Barb and I were hot so we got on a hotel line bus in order to take us to the right bus stop to go to our hotel. It was pleasant and cool on the bus, so we just waited happily. On the bus was a mommy and daddy and a little girl and her even littler brother. The little girl was about 5 or so. So she's sitting on the bus, looking out the window at all the people.

And then she saw Spider-Man.

"Hey, there's Spidey-Man! Hey, Spidey-Man! Hey, Spidey-Man! Hey, Spidey-Man!" Calling to this guy dressed in a rather good Spider-Man costume, with some girl who was clearly his girlfriend (not MJ or anything, I mean, just the guy's real-life girlfriend). "Hey, Spidey-Man! Hey, Spidey-Man! Hey, Spidey-Man!" The little girl wasn't just going nuts or screaming this -- she was just repetitive. "Hey, Spidey-Man! Hey, Spidey-Man! Hey, Spidey-Man!"

And then Spider-Man and his girlfriend GOT ON OUR BUS. "Hey, Spidey-Man! Hey, Spidey-Man! Hey, Spidey-Man!" And she got in the aisle and shook his hand. Poor guy, I thought, he's probably hot. But even though anyone who hasn't taken his mask off already probably wasn't going to, he sure can't now, because now he's stuck being the REAL Spider-Man for this little girl, since odds are that's not actually Toby McGuire under there. "Hey, Spidey-Man!"

Then she paused. "Why aren't you shooting your webs and swinging home?"

Everyone paused for just a second. Then BARB jumps in, "Because he ran out of webbing!"

With the proportionate speed of a spider, Spider-Man jumped on this answer. "Mm-hm!" he nodded.

"Ohhhhhhhh!" said the little girl. "Well, hi, Spidey-Man!" And then she let he and his girlfriend sit down a few seats back. She still looked at him over the back of her seat for a little while. "Hey, Spidey-Man! ... Hey, Spidey-Man! ... Hey, Spidey-Man!" But her breath was sort of taken away, and she got quieter and quieter.

A minute later, she talked to her parents in whispers for a little bit, and then she seemed satisfied about something. Then she turned to little brother (about 2 years old or so) and explained to him matter-of-factly, in the same loud tone she'd started out with, so we could all hear, "Spidey-Man is very tired, and that's why he can't play right now! He needs to go home and take a nap!" And then she sat there, very satisfied with her answer, like the meaning of life had finally been explained to her, and it made sense -- after all, EVERYONE needs to go home and take a nap after they've had a long day.

After that she just sat there quietly looking out the window, watching the people again.

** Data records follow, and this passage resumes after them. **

Computed values

F12Li6Mn4Te (space group I-43m); r2SCAN+U; mass density: 2.88 g/cc; signed distance to the hull of all other phases (positive above): 75 meV atom⁻¹
NiFe2B2N2Se2S (space group Pc); DFT-r2SCAN; mass density: 4.01 g/cc; signed distance to the hull of all other phases (positive above): 55 meV atom⁻¹; atomization energy per atom: 5.16 eV per atom; density of states at the Fermi energy: 0.18 per eV per atom
ordered MgSe0.2S0.8 (space group I4/mmm); DFT-r2SCAN; mass density: 3.00 g/cc; signed distance to the hull of all other phases (positive above): 13 meV atom⁻¹; atomization energy per atom: 3.91 eV per atom
BFeMn (space group Ima2); DFT-r2SCAN; mass density: 7.12 g/cc; signed distance to the hull of all other phases (positive above): 87 meV atom⁻¹; atomization energy per atom: 4.92 eV per atom; density of states at the Fermi energy: 0.56 per eV per atom
BiLaSiV3 (space group P-6m2); DFT-r2SCAN; mass density: 7.05 g/cc; signed distance to the hull of all other phases (positive above): 574 meV atom⁻¹; atomization energy per atom: 4.35 eV per atom; density of states at the Fermi energy: 0.38 per eV per atom
Mg5Se3S2 (space group R-3m); r2SCAN+rVV10; mass density: 3.67 g/cc; signed distance to the hull of all other phases (positive above): 12 meV atom⁻¹; atomization energy per atom: 3.89 eV per atom
CuO6W2 (space group P-1); DFT-r2SCAN; mass density: 7.41 g/cc; signed distance to the hull of all other phases (positive above): 72 meV atom⁻¹; atomization energy per atom: 6.08 eV per atom; density of states at the Fermi energy: 0.14 per eV per atom
Pt2Sb3V (space group R-3); r2SCAN+rVV10; mass density: 9.91 g/cc; signed distance to the hull of all other phases (positive above): 328 meV atom⁻¹; atomization energy per atom: 4.47 eV per atom; density of states at the Fermi energy: 0.58 per eV per atom
As2Mn3 (space group C2/m); r2SCAN+rVV10; mass density: 6.35 g/cc; atomization energy per atom: 3.71 eV per atom; density of states at the Fermi energy: 0.327 per eV per atom
vanadium(V) oxide (space group P2_1/m); r2SCAN+U+rVV10; mass density: 3.26 g/cc; signed distance to the hull of all other phases (positive above): 68 meV atom⁻¹ [experiment: V2O5 (rhombic, Pmmn): density = 3.357 g/cm³ (291 K)]
CoGd (space group I4_1/amd); DFT-r2SCAN; mass density: 8.42 g/cc; signed distance to the hull of all other phases (positive above): 35 meV atom⁻¹; atomization energy per atom: 4.42 eV per atom; density of states at the Fermi energy: 0.34 per eV per atom
Cr2MnGe (space group P-42m); DFT-r2SCAN; mass density: 6.46 g/cc; signed distance to the hull of all other phases (positive above): 122 meV atom⁻¹; atomization energy per atom: 3.48 eV per atom; density of states at the Fermi energy: 0.30 per eV per atom
silver indium selenide (space group P3m1); r2SCAN+rVV10; mass density: 6.50 g/cc; signed distance to the hull of all other phases (positive above): 36 meV atom⁻¹; atomization energy per atom: 3.27 eV per atom [experiment: AgInSe2 (I-42d): cohesive energy = 3.122 eV per atom (mass spectrometry); AgInSe2 (chalcopyrite, I-42d): density = 5.81 g/cm³ (X-ray)]
LuRu2 (space group P6_3/mmc); DFT-r2SCAN; mass density: 12.29 g/cc; signed distance to the hull of all other phases (positive above): -95 meV atom⁻¹; atomization energy per atom: 6.03 eV per atom; density of states at the Fermi energy: 1.00 per eV per atom
GeV2O7 (space group C2/c); r2SCAN+rVV10; mass density: 4.88 g/cc; signed distance to the hull of all other phases (positive above): 22 meV atom⁻¹; atomization energy per atom: 5.69 eV per atom
CoFe2Pd (space group Fm-3m); DFT-r2SCAN; mass density: 8.97 g/cc; atomization energy per atom: 4.55 eV per atom; density of states at the Fermi energy: 1.277 per eV per atom
Ge2La2Pt (space group I4_1md); DFT-r2SCAN; mass density: 8.26 g/cc; signed distance to the hull of all other phases (positive above): 40 meV atom⁻¹; atomization energy per atom: 5.33 eV per atom; density of states at the Fermi energy: 0.50 per eV per atom
LiLuO2 (space group R-3m); DFT-r2SCAN; mass density: 7.65 g/cc; signed distance to the hull of all other phases (positive above): 76 meV atom⁻¹; atomization energy per atom: 5.97 eV per atom
La2O5Sb (space group P-1); r2SCAN+rVV10; mass density: 6.39 g/cc; signed distance to the hull of all other phases (positive above): 74 meV atom⁻¹; atomization energy per atom: 6.17 eV per atom
MgPd2 (space group Pnma); DFT-r2SCAN; mass density: 8.59 g/cc; signed distance to the hull of all other phases (positive above): -12 meV atom⁻¹; atomization energy per atom: 3.89 eV per atom; density of states at the Fermi energy: 0.20 per eV per atom
AlBiGaLiMgPb (space group P3m1); DFT-r2SCAN; mass density: 6.14 g/cc; atomization energy per atom: 2.58 eV per atom; density of states at the Fermi energy: 0.187 per eV per atom
AlCrN4Zn3 (space group P1); DFT-r2SCAN; mass density: 5.26 g/cc; signed distance to the hull of all other phases (positive above): 61 meV atom⁻¹; density of states at the Fermi energy: 0.09 per eV per atom
Co2Sc2Se5 (space group R-3m); r2SCAN+rVV10; mass density: 5.03 g/cc; signed distance to the hull of all other phases (positive above): 171 meV atom⁻¹; atomization energy per atom: 4.61 eV per atom; density of states at the Fermi energy: 0.46 per eV per atom
BrIMg (space group P3m1); r2SCAN+rVV10; mass density: 4.21 g/cc; signed distance to the hull of all other phases (positive above): 25 meV atom⁻¹; atomization energy per atom: 3.03 eV per atom
CuIrO3 (space group P21212); DFT-r2SCAN; mass density: 9.34 g/cc; signed distance to the hull of all other phases (positive above): 167 meV atom⁻¹; atomization energy per atom: 4.62 eV per atom; density of states at the Fermi energy: 0.44 per eV per atom
CuO4Rb2V (space group P2_1/c); DFT-r2SCAN; mass density: 3.97 g/cc; signed distance to the hull of all other phases (positive above): 33 meV atom⁻¹; atomization energy per atom: 4.74 eV per atom
Mn5AgAs2 (space group P4/nmm); r2SCAN+rVV10; mass density: 7.06 g/cc; signed distance to the hull of all other phases (positive above): 40 meV atom⁻¹; atomization energy per atom: 3.58 eV per atom; density of states at the Fermi energy: 0.46 per eV per atom
B4Fe8Mn3Th3 (space group P6/mmm); DFT-r2SCAN; mass density: 9.33 g/cc; signed distance to the hull of all other phases (positive above): 35 meV atom⁻¹; atomization energy per atom: 5.13 eV per atom; density of states at the Fermi energy: 0.47 per eV per atom
HfSn3O5 (space group P21/c); r2SCAN+rVV10; mass density: 6.72 g/cc; signed distance to the hull of all other phases (positive above): 82 meV atom⁻¹; atomization energy per atom: 5.66 eV per atom
Y4Co3RuO14 (space group R-3m); r2SCAN+U; mass density: 5.84 g/cc; signed distance to the hull of all other phases (positive above): 39 meV atom⁻¹
MgO4Te (space group P2_1/c); r2SCAN+rVV10; mass density: 5.41 g/cc; signed distance to the hull of all other phases (positive above): -54 meV atom⁻¹; atomization energy per atom: 4.46 eV per atom
quadruple perovskite CaCu3Fe4O12 (space group Im-3); r2SCAN+U; mass density: 5.42 g/cc; signed distance to the hull of all other phases (positive above): 44 meV atom⁻¹; density of states at the Fermi energy: 0.20 per eV per atom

She saw a large Klingon that briefly caught her eye, but didn't impress her nearly as much as before. Until...

"HEY, BATMAN! And Catwoman, too! Hey, Batman! Hey, Batman! Hey, Batman! Hey, Batman! Hey, Batman! Hey, Batman!" Batman and a Tim Burton-esque fetishy Catwoman were now coming slowly up the sidewalk, waving at people and getting their picture taken now and then. "Hey, Batman! Hey, Batman! Hey, Batman! Hey, Batman! Hey, Batman! Hey, Batman! Hey, Batman! Hey, Batman!"

They didn't get on the bus. They did wave at her, though, as they went by. She was delighted.